_What the task requires_. A single number is required: the count of lines in the following entries that include the word "whole".

++++++++

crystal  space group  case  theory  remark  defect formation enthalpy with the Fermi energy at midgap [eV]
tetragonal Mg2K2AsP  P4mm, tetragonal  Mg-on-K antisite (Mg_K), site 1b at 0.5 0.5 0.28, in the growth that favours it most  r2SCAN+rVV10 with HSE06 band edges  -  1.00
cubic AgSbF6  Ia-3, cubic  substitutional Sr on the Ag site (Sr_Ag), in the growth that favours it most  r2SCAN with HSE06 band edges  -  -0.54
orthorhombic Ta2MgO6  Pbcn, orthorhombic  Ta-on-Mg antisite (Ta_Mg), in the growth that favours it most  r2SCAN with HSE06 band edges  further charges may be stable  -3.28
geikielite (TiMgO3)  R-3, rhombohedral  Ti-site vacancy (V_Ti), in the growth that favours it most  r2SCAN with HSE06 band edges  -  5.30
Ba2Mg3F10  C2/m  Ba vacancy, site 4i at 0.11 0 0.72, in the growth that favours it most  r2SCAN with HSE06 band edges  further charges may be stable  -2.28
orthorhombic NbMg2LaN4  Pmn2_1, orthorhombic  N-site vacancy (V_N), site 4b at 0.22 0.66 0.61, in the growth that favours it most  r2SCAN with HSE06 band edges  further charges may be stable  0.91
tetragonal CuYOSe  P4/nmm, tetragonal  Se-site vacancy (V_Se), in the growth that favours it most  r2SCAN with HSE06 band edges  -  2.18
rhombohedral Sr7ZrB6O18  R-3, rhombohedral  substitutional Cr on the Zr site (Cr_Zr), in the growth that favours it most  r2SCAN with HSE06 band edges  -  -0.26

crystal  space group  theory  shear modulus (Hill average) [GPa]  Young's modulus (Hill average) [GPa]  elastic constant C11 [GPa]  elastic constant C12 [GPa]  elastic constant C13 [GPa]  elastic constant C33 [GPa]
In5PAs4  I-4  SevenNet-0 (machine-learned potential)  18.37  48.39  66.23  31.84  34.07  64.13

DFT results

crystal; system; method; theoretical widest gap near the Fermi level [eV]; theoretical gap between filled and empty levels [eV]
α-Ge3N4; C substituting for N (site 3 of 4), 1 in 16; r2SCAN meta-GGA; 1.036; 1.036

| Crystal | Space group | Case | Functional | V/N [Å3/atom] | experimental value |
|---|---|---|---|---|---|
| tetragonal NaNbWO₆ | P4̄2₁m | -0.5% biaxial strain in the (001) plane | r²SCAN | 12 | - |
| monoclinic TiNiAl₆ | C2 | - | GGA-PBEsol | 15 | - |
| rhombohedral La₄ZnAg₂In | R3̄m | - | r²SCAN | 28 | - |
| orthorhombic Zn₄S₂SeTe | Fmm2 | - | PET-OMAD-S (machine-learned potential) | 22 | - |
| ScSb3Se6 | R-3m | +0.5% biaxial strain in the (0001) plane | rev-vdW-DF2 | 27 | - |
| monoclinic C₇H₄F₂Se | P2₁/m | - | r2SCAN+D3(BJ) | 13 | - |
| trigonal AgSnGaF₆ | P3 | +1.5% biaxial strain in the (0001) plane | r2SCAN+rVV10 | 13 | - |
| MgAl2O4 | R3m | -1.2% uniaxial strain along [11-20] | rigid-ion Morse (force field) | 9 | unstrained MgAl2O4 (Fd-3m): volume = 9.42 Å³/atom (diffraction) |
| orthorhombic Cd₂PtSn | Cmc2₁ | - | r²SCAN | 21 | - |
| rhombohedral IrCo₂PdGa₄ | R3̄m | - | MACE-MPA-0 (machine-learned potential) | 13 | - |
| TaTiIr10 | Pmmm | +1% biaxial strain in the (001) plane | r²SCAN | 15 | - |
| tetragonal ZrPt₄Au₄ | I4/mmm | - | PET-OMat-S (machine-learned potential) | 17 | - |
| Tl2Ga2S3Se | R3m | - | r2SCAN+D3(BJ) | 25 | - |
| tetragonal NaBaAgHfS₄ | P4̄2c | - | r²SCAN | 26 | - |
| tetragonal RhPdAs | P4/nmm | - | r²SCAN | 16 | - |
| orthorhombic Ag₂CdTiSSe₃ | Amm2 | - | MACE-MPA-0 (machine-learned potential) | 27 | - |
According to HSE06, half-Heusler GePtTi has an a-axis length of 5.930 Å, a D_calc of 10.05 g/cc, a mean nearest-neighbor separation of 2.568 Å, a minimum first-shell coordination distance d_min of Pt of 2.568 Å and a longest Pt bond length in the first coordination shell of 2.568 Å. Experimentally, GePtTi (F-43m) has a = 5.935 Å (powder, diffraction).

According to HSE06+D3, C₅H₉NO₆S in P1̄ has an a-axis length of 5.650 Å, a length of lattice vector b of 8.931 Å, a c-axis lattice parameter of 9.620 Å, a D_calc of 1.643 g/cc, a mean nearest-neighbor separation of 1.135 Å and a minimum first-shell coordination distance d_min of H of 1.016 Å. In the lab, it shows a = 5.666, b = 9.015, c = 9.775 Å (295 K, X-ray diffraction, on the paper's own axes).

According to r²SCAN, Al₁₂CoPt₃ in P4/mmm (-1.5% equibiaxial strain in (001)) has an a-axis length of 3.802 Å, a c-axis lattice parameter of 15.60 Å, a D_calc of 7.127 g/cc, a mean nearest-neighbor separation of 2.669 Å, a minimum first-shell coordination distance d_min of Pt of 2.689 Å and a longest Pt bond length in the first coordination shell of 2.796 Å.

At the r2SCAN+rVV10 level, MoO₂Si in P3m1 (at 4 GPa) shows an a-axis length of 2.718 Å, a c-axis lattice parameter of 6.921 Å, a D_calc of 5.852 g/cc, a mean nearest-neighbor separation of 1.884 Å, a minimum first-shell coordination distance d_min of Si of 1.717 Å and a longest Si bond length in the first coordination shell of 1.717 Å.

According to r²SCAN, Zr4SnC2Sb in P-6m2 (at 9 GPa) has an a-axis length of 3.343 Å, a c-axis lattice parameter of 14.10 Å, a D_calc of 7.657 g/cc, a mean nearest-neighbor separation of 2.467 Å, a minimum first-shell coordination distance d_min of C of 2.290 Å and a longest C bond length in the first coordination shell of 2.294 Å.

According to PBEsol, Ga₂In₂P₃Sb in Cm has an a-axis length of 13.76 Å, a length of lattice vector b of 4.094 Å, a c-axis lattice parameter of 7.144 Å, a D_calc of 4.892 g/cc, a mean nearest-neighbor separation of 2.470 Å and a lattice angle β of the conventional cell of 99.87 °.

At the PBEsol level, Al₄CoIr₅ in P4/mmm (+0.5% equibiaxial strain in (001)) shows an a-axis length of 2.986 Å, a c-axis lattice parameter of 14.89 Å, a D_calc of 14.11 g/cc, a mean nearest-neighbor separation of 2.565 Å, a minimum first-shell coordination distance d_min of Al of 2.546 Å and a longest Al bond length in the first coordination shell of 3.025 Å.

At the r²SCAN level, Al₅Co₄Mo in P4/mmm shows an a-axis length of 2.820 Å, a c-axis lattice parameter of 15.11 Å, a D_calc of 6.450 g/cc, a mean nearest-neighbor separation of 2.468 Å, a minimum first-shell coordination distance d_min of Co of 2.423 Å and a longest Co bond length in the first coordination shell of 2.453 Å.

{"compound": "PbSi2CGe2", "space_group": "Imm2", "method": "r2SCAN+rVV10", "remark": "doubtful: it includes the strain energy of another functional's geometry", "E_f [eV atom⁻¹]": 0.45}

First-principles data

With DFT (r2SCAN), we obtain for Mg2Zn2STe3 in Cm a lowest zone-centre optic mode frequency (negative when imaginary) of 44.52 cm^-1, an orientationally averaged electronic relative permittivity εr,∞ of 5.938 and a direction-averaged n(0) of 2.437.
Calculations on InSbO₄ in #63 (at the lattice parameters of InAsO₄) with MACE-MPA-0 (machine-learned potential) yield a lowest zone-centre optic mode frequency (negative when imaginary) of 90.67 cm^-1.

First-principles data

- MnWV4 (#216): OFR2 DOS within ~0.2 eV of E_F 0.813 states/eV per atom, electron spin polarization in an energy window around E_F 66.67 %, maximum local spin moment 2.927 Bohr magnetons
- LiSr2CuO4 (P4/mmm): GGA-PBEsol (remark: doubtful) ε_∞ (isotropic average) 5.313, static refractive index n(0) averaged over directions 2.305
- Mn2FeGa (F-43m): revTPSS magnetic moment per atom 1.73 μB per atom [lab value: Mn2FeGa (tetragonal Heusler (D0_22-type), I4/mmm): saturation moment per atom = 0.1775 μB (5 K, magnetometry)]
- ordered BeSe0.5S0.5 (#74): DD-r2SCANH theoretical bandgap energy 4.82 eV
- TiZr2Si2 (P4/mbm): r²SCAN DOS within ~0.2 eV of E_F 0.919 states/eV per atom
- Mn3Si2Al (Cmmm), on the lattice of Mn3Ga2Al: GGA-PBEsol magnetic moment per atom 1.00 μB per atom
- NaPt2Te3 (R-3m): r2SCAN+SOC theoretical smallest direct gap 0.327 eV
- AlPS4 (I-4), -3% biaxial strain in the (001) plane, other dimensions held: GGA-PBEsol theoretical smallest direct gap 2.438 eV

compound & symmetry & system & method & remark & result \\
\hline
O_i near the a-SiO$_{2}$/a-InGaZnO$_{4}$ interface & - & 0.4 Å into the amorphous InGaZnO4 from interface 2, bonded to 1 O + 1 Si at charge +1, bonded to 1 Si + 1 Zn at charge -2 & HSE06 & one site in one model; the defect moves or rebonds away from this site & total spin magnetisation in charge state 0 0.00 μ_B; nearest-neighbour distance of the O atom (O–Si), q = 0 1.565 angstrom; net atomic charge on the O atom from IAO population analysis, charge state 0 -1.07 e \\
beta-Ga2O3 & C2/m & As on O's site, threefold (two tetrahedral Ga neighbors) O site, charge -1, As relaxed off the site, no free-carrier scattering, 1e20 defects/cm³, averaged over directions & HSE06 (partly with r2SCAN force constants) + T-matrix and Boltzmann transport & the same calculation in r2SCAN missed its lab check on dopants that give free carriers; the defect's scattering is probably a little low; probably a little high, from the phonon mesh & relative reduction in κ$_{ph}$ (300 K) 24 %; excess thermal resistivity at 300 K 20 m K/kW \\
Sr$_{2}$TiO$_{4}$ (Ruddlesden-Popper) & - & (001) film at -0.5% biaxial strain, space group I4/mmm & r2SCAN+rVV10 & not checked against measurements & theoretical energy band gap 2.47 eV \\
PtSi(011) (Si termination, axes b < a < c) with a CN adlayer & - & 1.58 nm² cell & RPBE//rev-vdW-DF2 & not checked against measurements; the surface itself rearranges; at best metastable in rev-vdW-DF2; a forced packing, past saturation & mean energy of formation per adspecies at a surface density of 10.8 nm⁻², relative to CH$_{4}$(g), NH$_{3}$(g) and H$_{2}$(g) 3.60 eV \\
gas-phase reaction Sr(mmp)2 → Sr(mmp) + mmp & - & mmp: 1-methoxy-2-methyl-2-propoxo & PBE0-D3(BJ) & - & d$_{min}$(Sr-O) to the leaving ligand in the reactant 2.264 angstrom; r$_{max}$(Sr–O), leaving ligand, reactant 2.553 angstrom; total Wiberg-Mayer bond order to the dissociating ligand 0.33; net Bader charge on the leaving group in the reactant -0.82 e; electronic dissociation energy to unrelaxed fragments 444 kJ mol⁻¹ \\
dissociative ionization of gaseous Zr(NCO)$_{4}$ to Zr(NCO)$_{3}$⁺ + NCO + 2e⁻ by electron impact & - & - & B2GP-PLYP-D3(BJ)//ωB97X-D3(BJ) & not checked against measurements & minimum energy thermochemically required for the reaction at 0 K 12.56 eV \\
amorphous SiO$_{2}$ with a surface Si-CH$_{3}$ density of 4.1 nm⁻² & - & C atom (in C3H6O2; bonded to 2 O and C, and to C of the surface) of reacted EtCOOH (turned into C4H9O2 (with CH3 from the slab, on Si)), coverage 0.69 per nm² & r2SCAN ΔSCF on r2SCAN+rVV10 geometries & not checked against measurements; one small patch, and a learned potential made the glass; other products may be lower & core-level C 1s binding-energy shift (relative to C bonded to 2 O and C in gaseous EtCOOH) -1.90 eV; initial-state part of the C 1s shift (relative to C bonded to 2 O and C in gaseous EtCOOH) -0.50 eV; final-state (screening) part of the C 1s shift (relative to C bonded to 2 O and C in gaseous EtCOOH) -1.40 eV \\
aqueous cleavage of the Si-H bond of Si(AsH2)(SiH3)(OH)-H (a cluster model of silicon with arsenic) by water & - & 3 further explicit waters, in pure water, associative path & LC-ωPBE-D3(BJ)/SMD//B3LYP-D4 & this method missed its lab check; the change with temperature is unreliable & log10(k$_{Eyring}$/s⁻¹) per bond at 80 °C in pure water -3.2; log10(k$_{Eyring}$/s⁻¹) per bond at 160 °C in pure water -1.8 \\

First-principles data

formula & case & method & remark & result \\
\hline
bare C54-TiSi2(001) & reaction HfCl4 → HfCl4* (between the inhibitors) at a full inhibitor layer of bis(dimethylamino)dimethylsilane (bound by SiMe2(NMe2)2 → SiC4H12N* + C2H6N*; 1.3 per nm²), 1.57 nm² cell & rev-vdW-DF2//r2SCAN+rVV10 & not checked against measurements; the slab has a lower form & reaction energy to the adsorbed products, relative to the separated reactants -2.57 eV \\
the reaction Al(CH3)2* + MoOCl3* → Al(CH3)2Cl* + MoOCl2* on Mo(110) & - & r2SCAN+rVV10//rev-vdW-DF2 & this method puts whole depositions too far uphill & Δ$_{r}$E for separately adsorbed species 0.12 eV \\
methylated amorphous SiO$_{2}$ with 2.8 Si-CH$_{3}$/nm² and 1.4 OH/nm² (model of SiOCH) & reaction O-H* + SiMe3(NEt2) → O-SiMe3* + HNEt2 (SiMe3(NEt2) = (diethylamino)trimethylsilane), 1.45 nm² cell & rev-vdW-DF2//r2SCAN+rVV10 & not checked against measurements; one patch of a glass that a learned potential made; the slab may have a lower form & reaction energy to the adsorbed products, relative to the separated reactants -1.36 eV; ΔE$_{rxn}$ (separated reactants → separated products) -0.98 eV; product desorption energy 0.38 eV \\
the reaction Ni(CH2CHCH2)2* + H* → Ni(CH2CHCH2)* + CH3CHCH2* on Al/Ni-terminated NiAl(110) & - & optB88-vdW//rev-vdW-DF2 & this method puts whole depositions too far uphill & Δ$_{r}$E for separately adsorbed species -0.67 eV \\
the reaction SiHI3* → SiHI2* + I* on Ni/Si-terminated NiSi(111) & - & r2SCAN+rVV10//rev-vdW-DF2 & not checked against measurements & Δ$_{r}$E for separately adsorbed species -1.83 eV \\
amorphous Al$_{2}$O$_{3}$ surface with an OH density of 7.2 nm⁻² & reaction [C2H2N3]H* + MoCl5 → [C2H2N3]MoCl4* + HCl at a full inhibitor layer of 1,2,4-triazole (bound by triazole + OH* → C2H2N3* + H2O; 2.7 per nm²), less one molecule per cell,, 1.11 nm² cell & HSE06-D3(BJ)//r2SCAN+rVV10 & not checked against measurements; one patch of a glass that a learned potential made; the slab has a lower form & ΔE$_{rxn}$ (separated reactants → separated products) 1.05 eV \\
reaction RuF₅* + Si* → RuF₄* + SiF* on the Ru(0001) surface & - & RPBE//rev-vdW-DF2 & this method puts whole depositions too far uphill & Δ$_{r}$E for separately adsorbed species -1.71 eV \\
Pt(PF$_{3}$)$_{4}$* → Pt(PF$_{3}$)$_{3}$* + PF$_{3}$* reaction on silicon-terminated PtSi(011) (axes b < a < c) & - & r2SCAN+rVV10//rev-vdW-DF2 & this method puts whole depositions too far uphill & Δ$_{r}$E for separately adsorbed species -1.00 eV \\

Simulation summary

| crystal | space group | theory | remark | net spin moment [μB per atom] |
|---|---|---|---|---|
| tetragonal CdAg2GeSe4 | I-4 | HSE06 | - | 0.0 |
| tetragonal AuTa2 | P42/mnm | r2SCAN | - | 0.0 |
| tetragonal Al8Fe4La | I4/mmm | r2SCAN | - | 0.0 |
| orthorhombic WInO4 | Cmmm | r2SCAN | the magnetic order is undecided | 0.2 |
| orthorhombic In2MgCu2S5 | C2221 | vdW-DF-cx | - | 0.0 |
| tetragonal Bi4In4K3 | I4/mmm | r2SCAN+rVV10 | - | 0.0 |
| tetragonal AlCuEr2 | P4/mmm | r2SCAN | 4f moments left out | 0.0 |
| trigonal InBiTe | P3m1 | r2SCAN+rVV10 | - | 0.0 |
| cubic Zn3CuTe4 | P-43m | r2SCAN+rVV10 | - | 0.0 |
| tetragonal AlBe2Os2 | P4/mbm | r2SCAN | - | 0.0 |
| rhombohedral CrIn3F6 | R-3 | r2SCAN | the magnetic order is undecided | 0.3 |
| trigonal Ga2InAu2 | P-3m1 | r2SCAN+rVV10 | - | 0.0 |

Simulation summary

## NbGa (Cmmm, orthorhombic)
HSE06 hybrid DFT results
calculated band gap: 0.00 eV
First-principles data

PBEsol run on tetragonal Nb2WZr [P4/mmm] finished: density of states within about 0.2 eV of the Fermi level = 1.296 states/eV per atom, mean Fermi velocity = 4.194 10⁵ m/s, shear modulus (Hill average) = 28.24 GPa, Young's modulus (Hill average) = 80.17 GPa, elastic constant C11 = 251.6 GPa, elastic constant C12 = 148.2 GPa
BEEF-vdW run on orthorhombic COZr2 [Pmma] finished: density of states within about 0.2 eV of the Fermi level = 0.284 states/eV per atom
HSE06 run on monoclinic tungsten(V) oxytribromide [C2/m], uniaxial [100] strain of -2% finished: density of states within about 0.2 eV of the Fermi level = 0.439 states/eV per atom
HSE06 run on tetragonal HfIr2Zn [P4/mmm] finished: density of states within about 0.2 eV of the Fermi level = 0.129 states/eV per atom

++++++++

_Task output_. 4